Adjunct Law Prof Blog

Editor: Mitchell H. Rubinstein
New York Law School

Wednesday, May 27, 2009

In post-Pyett ruling, union member need not arbitrate ADA claims

Kravar v Triangle Services, Inc, ___F.Supp.2d___(S.D.N.Y. May 12, 2009), is also an important post-Pyett decision to be aware of. The court holds that an employer could not compel an employee to arbitrate her ADA claims pursuant to the arbitration provisions of a collective bargaining agreement that gave a union sole discretion over whether to arbitrate the union member’s claims.
The employee, an SEIU member, was covered under a bargaining agreement which requires union members to submit all claims to binding arbitration. In fact, the arbitration clause at issue here was “identical in all material respects” to the clause under review in Pyett.
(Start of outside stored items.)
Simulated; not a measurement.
{"formula": "CaZn2Sb2", "space_group": "P-3m1", "property": "electronic permittivity and Born charges", "method": {"name": "HSE06 perturbation theory, with the ions held, on the structure from r²SCAN+rVV10", "program": "dft", "known_error": "In our tests of HSE06 on 19 crystals without moments, the electronic permittivity was typically 2% from the measured one, and at worst 35% too low."}, "notes": ["The indices and the reflectance, at normal incidence, hold well below the gap and above the vibrations, and the polarisability is by Clausius and Mossotti's relation. A single permittivity is a mean over directions, and the single index and the reflectance follow from the mean electronic permittivity. The principal indices are listed lowest first, and the birefringence is their spread.", "Tensors have x along a and y in the plane of a and b, and a Born tensor is that of the atom at its site's listed position, with a row for each direction of the field.", "The structure's stability wasn't tested in HSE06.", "The remaining notes are on the crystal's structure and ground state.", "With spin–orbit coupling a gap in r²SCAN+rVV10 is usually too narrow, so it needn't be nearer the real one than the gap without."], "caution": "Some of these results are doubtful; see the notes after them.", "structure": {"cell": {"a": 4.42, "c": 7.413}, "sites": [["Ca", "1a", 0, 0, 0], ["Zn", "2d", "1/3", "2/3", 0.3684], ["Sb", "2d", "1/3", "2/3", 0.7422]], "relaxed_in": "r²SCAN+rVV10", "starting_structure": "a measured one from the Crystallography Open Database"}, "values": {"electronic_permittivity": 12.4, "refractive_index": 3.51, "principal_refractive_indices": [3.426, 3.559, 3.559], "birefringence": 0.133, "reflectance_below_the_gap": 0.31, "electronic_polarisability_Å3_per_formula_unit": 23.7, "electronic_permittivity_tensor": [[12.7, 0, 0], [0, 12.7, 0], [0, 0, 11.7]], "born_charges_e": [{"site": "Ca", "mean": 2.72, "tensor": [[2.34, 0, 0], [0, 2.34, 0], [0, 0, 3.48]]}, {"site": "Zn", "mean": 1.94, "tensor": [[2.09, 0, 0], [0, 2.09, 0], [0, 0, 1.65]]}, {"site": "Sb", "mean": -3.3, "tensor": [[-3.26, 0, 0], [0, -3.26, 0], [0, 0, -3.4]]}]}, "ground_state": {"method": "r²SCAN+rVV10", "program": "dft", "energy_above_hull_meV_per_atom": 0, "magnetic_order": "none"}, "notes_on_the_results": {"notes": ["Where the gap without exact exchange is narrow or closed, as it is here, HSE06's electronic permittivity can be far off.", "Spin–orbit coupling closes the gap in r²SCAN+rVV10, so these values, which leave it out, may be far off.", "The remaining notes are on the crystal's structure and ground state.", "In r²SCAN+rVV10, a gap as narrow as this crystal's is often half the real one, or less."]}, "run_times": {"this_property": ["HSE06 single point (5 atoms, 75 k-points): 9 s on 16 vCPUs (AMD EPYC).", "HSE06 DFPT permittivity and Born charges with their ground state (5 atoms, 75 k-points, 1,568-point non-uniform k-mesh for the field's response in a reduced basis, 18-point k-mesh for the exact exchange in that response): 13 min on 16 vCPUs (AMD EPYC).", "Together these used 3.5 vCPU-hours."]}}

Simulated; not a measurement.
{"formula": "Li8TiO6", "space_group": "P6_3cm", "property": "orbital make-up of the electronic states", "method": {"name": "r²SCAN, with Löwdin's projections of the states", "program": "our DFT code", "known_error": "In our tests on 61 crystals, our DFT code and VASP agreed within 0.05 eV on a centre and 1 point on a share nine times in ten, but another choice of orbitals often changes a share by 10 to 60% of itself, and typically moves a centre by 0.1 eV, or by 0.3 for an early metal's d and 0.7 for a metal's p."}, "notes": ["Our DFT code projects the states on free atoms' orbitals, made orthogonal by Löwdin's method, and our own script averages over energy, so counts and shares are approximate.", "A shell's centre is the mean energy of the middle 80% of its filled states, over all its element's atoms, and its marks are the means around their 10% and 90% points. Its count includes its share of the bonds, so a formally empty shell has one too.", "What a shell has below the lowest energy that is counted, as in the 2s bands of N, O and F, is left out, so its count can be short.", "Energies are from the valence-band top, and states are counted down to −12 eV. A shell may have gaps between its marks, so its centre is a mean and needn't be a level. Weight in a distant band can pull a mark far out, and the centre too.", "The shares of the highest filled and the lowest empty state are means over any states that are degenerate with them. Those within 0.3 eV can differ, since a flatter band nearby can outweigh that state.", "The rest of the states lies in shells that aren't named, such as most elements' outer s, or in no orbital, as between the atoms. Most metals' empty p shells aren't projected on, so their neighbours' counts and shares take in part of that weight.", "The remaining notes are on the crystal's structure and ground state.", "In a wide-gap oxide of Ti, V, Nb, Ta, Mo or W, the gap in r²SCAN is typically 0 to 15% below the measured edge of absorption, by our tests."], "structure": {"cell": {"a": 5.523, "c": 10.72}, "sites": [["Li", "4b", "1/3", "2/3", 0], ["Li", "6c", 0.3148, 0, 0.1385], ["Li", "6c", 0.4005, 0, 0.7784], ["Ti", "2a", 0, 0, 0.4099], ["O", "2a", 0, 0, 0.238], ["O", "4b", "1/3", "2/3", 0.1908], ["O", "6c", 0.3142, 0, 0.9571]], "relaxed_in": "r²SCAN", "starting_structure": "a calculated one from the Materials Project"}, "values": {"filled_shells": {"Ti 3d": {"electrons_per_atom": 2.1, "centre_eV": -3.02, "lower_mark_eV": -3.3, "upper_mark_eV": -2.1}, "O 2p": {"electrons_per_atom": 5.3, "centre_eV": -1.73, "lower_mark_eV": -3.2, "upper_mark_eV": -0.3}}, "shares_within_0.3_eV_of_the_valence_band_top_percent": {"O 2p": 96, "the rest": 4}, "shares_within_0.3_eV_of_the_conduction_band_bottom_percent": {"Ti 3d": 77, "O 2p": 18, "the rest": 5}, "shares_of_the_highest_filled_state_percent": {"O 2p": 97, "the rest": 3}, "shares_of_the_lowest_empty_state_percent": {"Ti 3d": 76, "O 2p": 17, "the rest": 7}}, "ground_state": {"method": "r²SCAN", "program": "our DFT code", "energy_above_hull_meV_per_atom": 9, "magnetic_order": "none"}, "run_times": {"this_property": ["Our DFT code, r²SCAN single point with density of states (30 atoms, 108 k-points, 864-point k-mesh for the density of states): 26 s on 16 vCPUs (Intel Xeon)."]}}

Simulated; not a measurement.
{"formula": "Rb2Cd2PdBr8", "space_group": "C2/m", "property": "Bader charges", "method": {"name": "r²SCAN+rVV10, with Bader's analysis of the density", "program": "our DFT code", "known_error": "In our tests on over 100 crystals, our DFT code's and VASP's mean charges of an element differed by 0.01 e in the median, and by about 0.3 e at most, in perchlorates, where our DFT code's match a calculation with all the electrons."}, "notes": ["Sites are numbered by element in the order of the structure's list, and are given only where an element's atoms differ by 0.05 e or more.", "A Bader charge is not an oxidation state: in a salt it's usually smaller, and in an alloy it also counts how the atoms share the space.", "Our own script averages the atoms' charges, and gives any maximum of the density on a bond between two like atoms of a non-metal or metalloid to those atoms.", "The remaining notes are on the crystal's structure and ground state.", "In our tests on compounds of Rh, Ir, Pd, Pt or Au with oxygen or a halogen, the gap in r²SCAN+rVV10 was typically 30 to 50% narrower than HSE06's, which may itself be too wide."], "values": {"mean_charges_e": {"Rb": 0.85, "Cd": 1.08, "Pd": 0.44, "Br": -0.54}, "charges_of_unlike_sites_e": {"Br1": -0.57, "Br2": -0.61, "Br3": -0.48}, "mean_basin_volumes_Å3": {"Rb": 27.4, "Cd": 18.7, "Pd": 19.8, "Br": 34.8}}, "structure": {"cell": {"a": 12.174, "b": 7.009, "c": 9.574, "beta": 107}, "sites": [["Rb", "4i", 0.3905, 0, 0.1747], ["Cd", "4i", 0.1293, 0, 0.4064], ["Pd", "2a", 0, 0, 0], ["Br", "4i", 0.0957, 0, 0.6878], ["Br", "4i", 0.3496, 0, 0.5071], ["Br", "8j", 0.1279, 0.2402, 0.1485]], "relaxed_in": "r²SCAN+rVV10", "starting_structure": "a calculated one from the Open Quantum Materials Database"}, "ground_state": {"method": "r²SCAN+rVV10", "program": "our DFT code", "energy_above_hull_meV_per_atom": 36, "magnetic_order": "none"}, "run_times": {"this_property": ["Our DFT code, r²SCAN+rVV10 single point with Bader charges (13 atoms, 108 k-points): 17 s on 16 vCPUs (Intel Xeon)."]}}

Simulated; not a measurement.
{"formula": "LaYSc", "space_group": "P4/nmm", "property": "altermagnetism and spin splitting", "method": {"name": "r²SCAN", "program": "dft", "known_error": "Its classing of a given order agreed with a second analysis for all 137 antiferromagnets in our tests, so it is as sure as the calculated order and structure."}, "notes": ["In the calculated order, spins are opposed in all of the Sc–Sc pairs at 3.10 Å and in all of the Sc–Y pairs at 3.40 Å. The real crystal's pattern can be another."], "caution": "The crystal's structure or ground state is in some doubt; see the notes after the results.", "values": {"is_altermagnet": false, "largest_spin_moment_within_a_sphere_μB": 0.2}, "structure": {"origin_choice": 2, "cell": {"a": 3.781, "c": 13.575}, "sites": [["La", "2c", 0.25, 0.25, 0.0961], ["Y", "2c", 0.25, 0.25, 0.7121], ["Sc", "2c", 0.25, 0.25, 0.4424]], "relaxed_in": "r²SCAN", "starting_structure": "a calculated one from the Alexandria database"}, "ground_state": {"method": "r²SCAN", "program": "dft", "energy_above_hull_meV_per_atom": 53, "magnetic_order": "antiferromagnetic", "kind_of_order_is_decided_in_this_method": false}, "notes_on_the_results": {"notes": ["It isn't an altermagnet, since a translation takes one spin's atoms to the other's, which makes the two spins' bands the same at every k-point. None of the orders that were searched is one.", "The remaining notes are on the crystal's structure and ground state.", "The magnetic order is undecided, since the lowest states are too close to rank with confidence. DFT often gives a metal weak moments that the real one lacks, so this one's may not be real."]}}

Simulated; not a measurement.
{"formula": "CaB2TeO6", "space_group": "R-3", "property": "Bader charges", "method": {"name": "r²SCAN, with Bader's analysis of the density", "program": "our DFT code", "known_error": "In our tests on over 100 crystals, our DFT code's and VASP's mean charges of an element differed by 0.01 e in the median, and by about 0.3 e at most, in perchlorates, where our DFT code's match a calculation with all the electrons."}, "notes": ["A Bader charge is not an oxidation state: in a salt it's usually smaller, and in an alloy it also counts how the atoms share the space.", "Our own script averages the atoms' charges, and gives any maximum of the density on a bond between two like atoms of a non-metal or metalloid to those atoms.", "The values leave out spin–orbit coupling.", "The remaining notes are on the crystal's structure and ground state.", "The gap in r²SCAN is typically 20 to 30% too narrow, by our tests.", "With spin–orbit coupling a gap in r²SCAN is usually too narrow, so it needn't be nearer the real one than the gap without."], "values": {"mean_charges_e": {"Ca": 1.66, "B": 2.41, "Te": 2.47, "O": -1.49}, "mean_basin_volumes_Å3": {"Ca": 11.9, "B": 1.6, "Te": 13.7, "O": 14.8}}, "structure": {"cell": {"a": 4.964, "c": 16.584}, "sites": [["Ca", "3a", 0, 0, 0], ["B", "6c", 0, 0, 0.2437], ["Te", "3b", 0, 0, 0.5], ["O", "18f", 0.0145, 0.2846, 0.2452]], "relaxed_in": "r²SCAN", "starting_structure": "a calculated one from the Open Quantum Materials Database"}, "ground_state": {"method": "r²SCAN", "program": "our DFT code", "energy_above_hull_meV_per_atom": 116, "magnetic_order": "none"}, "run_times": {"this_property": ["Our DFT code, r²SCAN single point with Bader charges (10 atoms, 400 k-points): 12 s on 4 vCPUs (AMD EPYC)."]}}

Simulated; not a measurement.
{"formula": "Na3MoO4(IO3)", "space_group": "P-1", "property": "orbital make-up of the electronic states", "method": {"name": "r²SCAN, with Löwdin's projections of the states", "program": "our DFT code", "known_error": "In our tests on 61 crystals, our DFT code and VASP agreed within 0.05 eV on a centre and 1 point on a share nine times in ten, but another choice of orbitals often changes a share by 10 to 60% of itself, and typically moves a centre by 0.1 eV, or by 0.3 for an early metal's d and 0.7 for a metal's p."}, "notes": ["Our DFT code projects the states on free atoms' orbitals, made orthogonal by Löwdin's method, and our own script averages over energy, so counts and shares are approximate.", "A shell's centre is the mean energy of the middle 80% of its filled states, over all its element's atoms, and its marks are the means around their 10% and 90% points. Its count includes its share of the bonds, so a formally empty shell has one too.", "What a shell has below the lowest energy that is counted, as in the 2s bands of N, O and F, is left out, so its count can be short.", "Energies are from the valence-band top, and states are counted down to −12 eV. A shell may have gaps between its marks, so its centre is a mean and needn't be a level. Weight in a distant band can pull a mark far out, and the centre too.", "The shares of the highest filled and the lowest empty state are means over any states that are degenerate with them. Those within 0.3 eV can differ, since a flatter band nearby can outweigh that state.", "The rest of the states lies in shells that aren't named, such as most elements' outer s, or in no orbital, as between the atoms. Most metals' empty p shells aren't projected on, so their neighbours' counts and shares take in part of that weight.", "These states are calculated without spin–orbit coupling, which would split I 5p.", "The remaining notes are on the crystal's structure and ground state.", "In a wide-gap oxide of Ti, V, Nb, Ta, Mo or W, the gap in r²SCAN is typically 0 to 15% below the measured edge of absorption, by our tests."], "values": {"filled_shells": {"Mo 4d": {"electrons_per_atom": 3.4, "centre_eV": -3.57, "lower_mark_eV": -4.1, "upper_mark_eV": -3.2}, "I 5p": {"electrons_per_atom": 2.3, "centre_eV": -4.8, "lower_mark_eV": -6.4, "upper_mark_eV": -2.2}, "O 2p": {"electrons_per_atom": 4.9, "centre_eV": -1.88, "lower_mark_eV": -4.4, "upper_mark_eV": -0.6}}, "shares_within_0.3_eV_of_the_valence_band_top_percent": {"O 2p": 89, "I 5p": 4, "the rest": 7}, "shares_within_0.3_eV_of_the_conduction_band_bottom_percent": {"Mo 4d": 47, "O 2p": 35, "I 5p": 9, "the rest": 9}, "shares_of_the_highest_filled_state_percent": {"O 2p": 87, "I 5p": 5, "the rest": 8}, "shares_of_the_lowest_empty_state_percent": {"Mo 4d": 42, "O 2p": 32, "I 5p": 15, "the rest": 11}}, "structure": {"cell": {"a": 5.934, "b": 7.406, "c": 8.81, "alpha": 81.57, "beta": 73.12, "gamma": 87.45}, "sites": [["Na", "1a", 0, 0, 0], ["Na", "1c", 0, 0.5, 0], ["Na", "2i", 0.1426, 0.2287, 0.6608], ["Na", "2i", 0.3199, 0.0802, 0.2378], ["Mo", "2i", 0.2569, 0.7431, 0.6173], ["I", "2i", 0.4585, 0.6605, 0.1454], ["O", "2i", 0.0817, 0.903, 0.7319], ["O", "2i", 0.1867, 0.7519, 0.4344], ["O", "2i", 0.2064, 0.7635, 0.0889], ["O", "2i", 0.2021, 0.5204, 0.7281], ["O", "2i", 0.339, 0.3584, 0.0531], ["O", "2i", 0.3949, 0.1393, 0.8316], ["O", "2i", 0.4415, 0.2107, 0.4213]], "relaxed_in": "r²SCAN", "starting_structure": "a calculated one from the Open Quantum Materials Database"}, "ground_state": {"method": "r²SCAN", "program": "our DFT code", "energy_above_hull_meV_per_atom": 4, "magnetic_order": "none"}, "run_times": {"this_property": ["Our DFT code, r²SCAN single point with density of states (24 atoms, 60 k-points, 560-point k-mesh for the density of states): 53 s on 16 vCPUs (AMD EPYC)."]}}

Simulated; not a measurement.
{"formula": "C2H8ClN5O", "space_group": "P-1", "property": "band gap under pressure", "method": {"name": "r²SCAN+rVV10, from cells of slightly less and more volume with the shape and atoms relaxed, at 0 K", "program": "dft", "known_error": "In our tests of r²SCAN on nine mostly stiff crystals without moments, the gap's dE/d ln V was on average 1.0 eV from the measured one and its dE/dP 7 meV per GPa, though a soft crystal's error per GPa can be many times that."}, "notes": ["Its molecules, chains or layers are only weakly bound to one another, so the modulus, and any slope per GPa, is rough.", "The remaining notes are on the crystal's structure and ground state.", "In a crystal of molecules, the gap in r²SCAN+rVV10 was typically 35 to 45% narrower than by G₀W₀ in our tests."], "caution": "Some of these results are doubtful; see the notes after them.", "values": {"gap_slope_with_pressure_meV_per_GPa": 4.6, "gap_slope_with_log_volume_eV": -0.07, "least_direct_gap_slope_with_log_volume_eV": 0.14, "hydrostatic_bulk_modulus_GPa": 16.4}, "structure": {"cell": {"a": 6.109, "b": 6.054, "c": 8.733, "alpha": 82.52, "beta": 78.98, "gamma": 82.27}, "sites": [["C", "2i", 0.1267, 0.2143, 0.2111], ["C", "2i", 0.4224, 0.2471, 0.0249], ["H", "2i", 0.0257, 0.1964, 0.3272], ["H", "2i", 0.0432, 0.269, 0.6407], ["H", "2i", 0.2205, 0.2691, 0.8451], ["H", "2i", 0.247, 0.4034, 0.5989], ["H", "2i", 0.2433, 0.7545, 0.982], ["H", "2i", 0.332, 0.7264, 0.167], ["H", "2i", 0.4575, 0.3286, 0.3579], ["H", "2i", 0.5177, 0.0529, 0.3451], ["O", "2i", 0.1937, 0.2712, 0.6641], ["N", "2i", 0.0519, 0.2356, 0.0799], ["N", "2i", 0.2374, 0.2561, 0.9637], ["N", "2i", 0.3554, 0.2201, 0.1831], ["N", "2i", 0.3685, 0.74, 0.047], ["N", "2i", 0.5092, 0.208, 0.2834], ["Cl", "2i", 0.2751, 0.7056, 0.419]], "relaxed_in": "r²SCAN+rVV10", "starting_structure": "a measured one from the Crystallography Open Database"}, "ground_state": {"method": "r²SCAN+rVV10", "program": "dft", "energy_above_hull_meV_per_atom": 189, "band_gap_eV": 4.7, "magnetic_order": "none"}, "notes_on_the_results": {"notes": ["With 2% less and more volume (steps of 0.02 in ln V), and the shape and atoms relaxed, the pressure changes by +0.38 and −0.28 GPa, which is a bulk modulus of 16.4 GPa. Each 1% of volume changes a by 0.26%, b by 0.45% and c by 0.16%, and the angles too.", "The r²SCAN+rVV10 gap changes by +4 meV when squeezed and by +1 meV when stretched, so dE/d ln V is −0.07 eV and dE/dP is 4.6 meV per GPa. The two sides differ, so that slope is rough.", "The least direct gap changes by −1 meV when squeezed and by +5 meV when stretched, so its dE/d ln V is 0.14 eV and its dE/dP is −8.6 meV per GPa. The two sides differ, so that slope is rough.", "A slope of under 1 eV in the volume is within the method's error, so even its sign is unsure.", "The remaining notes are on the crystal's structure and ground state.", "Its volume ends 5% smaller than in the measured structure from which it began. The calculation leaves out thermal and zero-point expansion."]}, "run_times": {"this_property": ["r²SCAN+rVV10 relaxation in a fixed cell, 11 runs (34 atoms, 144 k-points): from 13 s (1 step) to 97 s (10 steps) on 16 vCPUs, summing to 8.0 min.", "r²SCAN+rVV10 single point with band energies, 3 runs (34 atoms, 32 k-points): from 8 s (bands at 85 k-points) to 11 s (bands at 97 k-points) on 16 vCPUs (AMD EPYC), summing to 28 s.", "Together these used 2.2 vCPU-hours."]}}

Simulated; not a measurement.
{"formula": "CdSO4", "space_group": "Cmcm", "property": "electronic permittivity and Born charges", "method": {"name": "HSE06 perturbation theory, with the ions held, on the structure from r²SCAN", "program": "dft", "known_error": "In our tests of HSE06 on 19 crystals without moments, the electronic permittivity was typically 2% from the measured one, and at worst 35% too low."}, "notes": ["The indices and the reflectance, at normal incidence, hold well below the gap and above the vibrations, and the polarisability is by Clausius and Mossotti's relation. A single permittivity is a mean over directions, and the single index and the reflectance follow from the mean electronic permittivity. The principal indices are listed lowest first, and the birefringence is their spread.", "Tensors have x along a and y in the plane of a and b, and a Born tensor is that of the atom at its site's listed position, with a row for each direction of the field. An element's sites are numbered in the structure's order.", "The structure's stability wasn't tested in HSE06.", "The remaining notes are on the crystal's structure and ground state.", "The gap in r²SCAN is typically 20 to 30% too narrow, by our tests."], "values": {"electronic_permittivity": 2.7, "refractive_index": 1.64, "principal_refractive_indices": [1.639, 1.641, 1.651], "birefringence": 0.012, "reflectance_below_the_gap": 0.059, "electronic_polarisability_Å3_per_formula_unit": 6.82, "electronic_permittivity_tensor": [[2.73, 0, 0], [0, 2.69, 0], [0, 0, 2.69]], "born_charges_e": [{"site": "Cd", "mean": 2.59, "tensor": [[2.54, 0, 0], [0, 2.59, -0.28], [0, 0.33, 2.64]]}, {"site": "S", "mean": 3.82, "tensor": [[4.24, 0, 0], [0, 3.75, 0], [0, 0, 3.46]]}, {"site": "O1", "mean": -1.5, "tensor": [[-0.97, 0, 0], [0, -1.78, -0.77], [0, -0.71, -1.73]]}, {"site": "O2", "mean": -1.71, "tensor": [[-2.42, -0.85, 0], [-0.86, -1.39, 0], [0, 0, -1.32]]}]}, "structure": {"cell": {"a": 5.346, "b": 8.223, "c": 7.178}, "sites": [["Cd", "4a", 0, 0, 0], ["S", "4c", 0, 0.36, 0.25], ["O", "8f", 0, 0.2644, 0.0783], ["O", "8g", 0.2274, 0.4673, 0.25]], "relaxed_in": "r²SCAN", "starting_structure": "a calculated one from the Materials Project"}, "ground_state": {"method": "r²SCAN", "program": "dft", "energy_above_hull_meV_per_atom": 0, "magnetic_order": "none"}, "run_times": {"this_property": ["HSE06 single point (12 atoms, 18 k-points): 6 s on 16 vCPUs (AMD EPYC).", "HSE06 DFPT permittivity and Born charges with their ground state (12 atoms, 18 k-points, further k-points of its own for the field's response): 26 s on 16 vCPUs (Intel Xeon).", "Together these used 8.5 vCPU-minutes."]}}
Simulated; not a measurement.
{"formula": "Mg2Cu3Al", "space_group": "P6_3/mmc", "property": "relaxed structure and formation energy", "method": {"name": "r²SCAN", "program": "dft", "known_error": "On alloys and other crystals with few anions or none in our tests, it missed measured formation enthalpies by 0.05 eV per atom and volumes by 1.5% on average. Its competing phases and elements may have used any of our builds. Put on one zero, their energies agreed within 0.13 meV per atom in nine of ten, but about one magnetic run in fifty ended in another state."}, "notes": ["A learned potential took the relaxation's first steps, and DFT finished it. No distortion of lower symmetry was looked for, except any that an order of spins or orbitals brings, so the crystal may be unstable against one.", "The hull is built from a list of measured and predicted phases of these elements, in the same method. Most of those were relaxed by a learned potential and then loosely by DFT, which in a few left the potential's cell as it was.", "In our tests the cohesive energies of 22 transition metals missed by 0.4 eV per atom on average, and a compound carries its elements' errors in proportion.", "The states at the Fermi level are averaged over about 0.1 eV.", "The formation energy is relative to hcp Mg, fcc Cu and fcc Al.", "Our list of phases has no other structure of this formula, so none was compared."], "values": {"formation_energy_eV_per_atom": -0.232, "energy_above_hull_meV_per_atom": 0, "cohesive_energy_eV_per_atom": 3.35, "band_gap_eV": 0.0, "states_at_fermi_level_per_eV_per_atom": 0.27, "unenhanced_sommerfeld_coefficient_mJ_per_K2_per_mol_of_atoms": 0.63, "density_g_per_cm3": 5.05, "volume_Å3_per_atom": 14.59, "magnetic_order": "none", "dimensions_of_bonding": 3, "is_polar": false, "nearest_neighbours_Å": {"Cu–Cu": 2.46, "Cu–Al": 2.48, "Mg–Cu": 2.86}, "neighbours": {"Mg": "9 Cu (3 at 2.86 and 6 at 2.93 Å), 4 Mg (1 at 2.96 and 3 at 3.08 Å) and 3 Al at 2.96 Å", "Cu": "4 Cu (2 at 2.46 and 2 at 2.59 Å), 2 Al at 2.48 Å and 6 Mg (2 at 2.86 and 4 at 2.93 Å) [icosahedron]", "Al": "6 Cu at 2.48 Å and 6 Mg at 2.96 Å [icosahedron]"}, "shortest_distances_of_other_pairs_Å": {"Al–Al": 3.96}, "lowest_mixture_of_other_formulas": [{"formula": "Mg3Cu4Al2", "space_group": "C2/m", "share_of_atoms": 0.75, "formation_energy_eV_per_atom": -0.23, "structure_is_from": "the Materials Project"}, {"formula": "MgCu2", "space_group": "Fd-3m", "share_of_atoms": 0.25, "formation_energy_eV_per_atom": -0.126, "structure_is_from": "the Materials Project"}], "energy_above_that_mixture_meV_per_atom": -28}, "structure": {"cell": {"a": 5.056, "c": 7.912}, "sites": [["Mg", "4f", "1/3", "2/3", 0.0629], ["Cu", "6h", 0.8291, 0.6582, 0.25], ["Al", "2a", 0, 0, 0]], "relaxed_in": "r²SCAN", "before_relaxation": {"source": "a calculated one from the Alexandria database", "space_group": "P6_3/mmc", "cell": {"a": 5.067, "c": 8.114}, "sites": [["Mg", "4f", "1/3", "2/3", 0.063], ["Cu", "6h", 0.8302, 0.6604, 0.25], ["Al", "2a", 0, 0, 0]]}}, "notes_on_the_results": {"notes": ["The relaxed crystal is itself among the listed phases, one from Alexandria.", "No lower state came from starting with parallel spins."]}, "run_times": {"relaxation_and_ground_state": ["The learned potential PET-MAD, first guess at the structure, which DFT may not use (12 atoms): 13 s on 4 vCPUs (AMD EPYC).", "r²SCAN single point, 5 runs (12 atoms): from 7 s (245 k-points, light settings) to 13 s (700 k-points) on 4 vCPUs (AMD EPYC), summing to 52 s.", "r²SCAN relaxation, 2 runs (12 atoms): 6 s (700 k-points, 4 steps) and 10 s (320 k-points, 5 steps) on 16 vCPUs (AMD EPYC).", "r²SCAN single point with band energies (12 atoms, 320 k-points, bands at 129 k-points): 10 s on 16 vCPUs (AMD EPYC).", "Together these used 11 vCPU-minutes."]}}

However, the union declined to request arbitration, thereby precluding the plaintiff from any avenue to redress her claims of disability discrimination and retaliation. The union’s action constituted a substantive waiver of the member’s federally protected rights and, as such, “falls within an exception to the enforceability of a union-negotiated arbitration agreement. “There is little question [under Pyett] that if [the] union prevented her from arbitrating her disability discrimination claims, the CBA’s arbitration provision may not be enforced as to her.” Accordingly, the court denied the employer’s motion to compel arbitration pursuant to the bargaining agreement.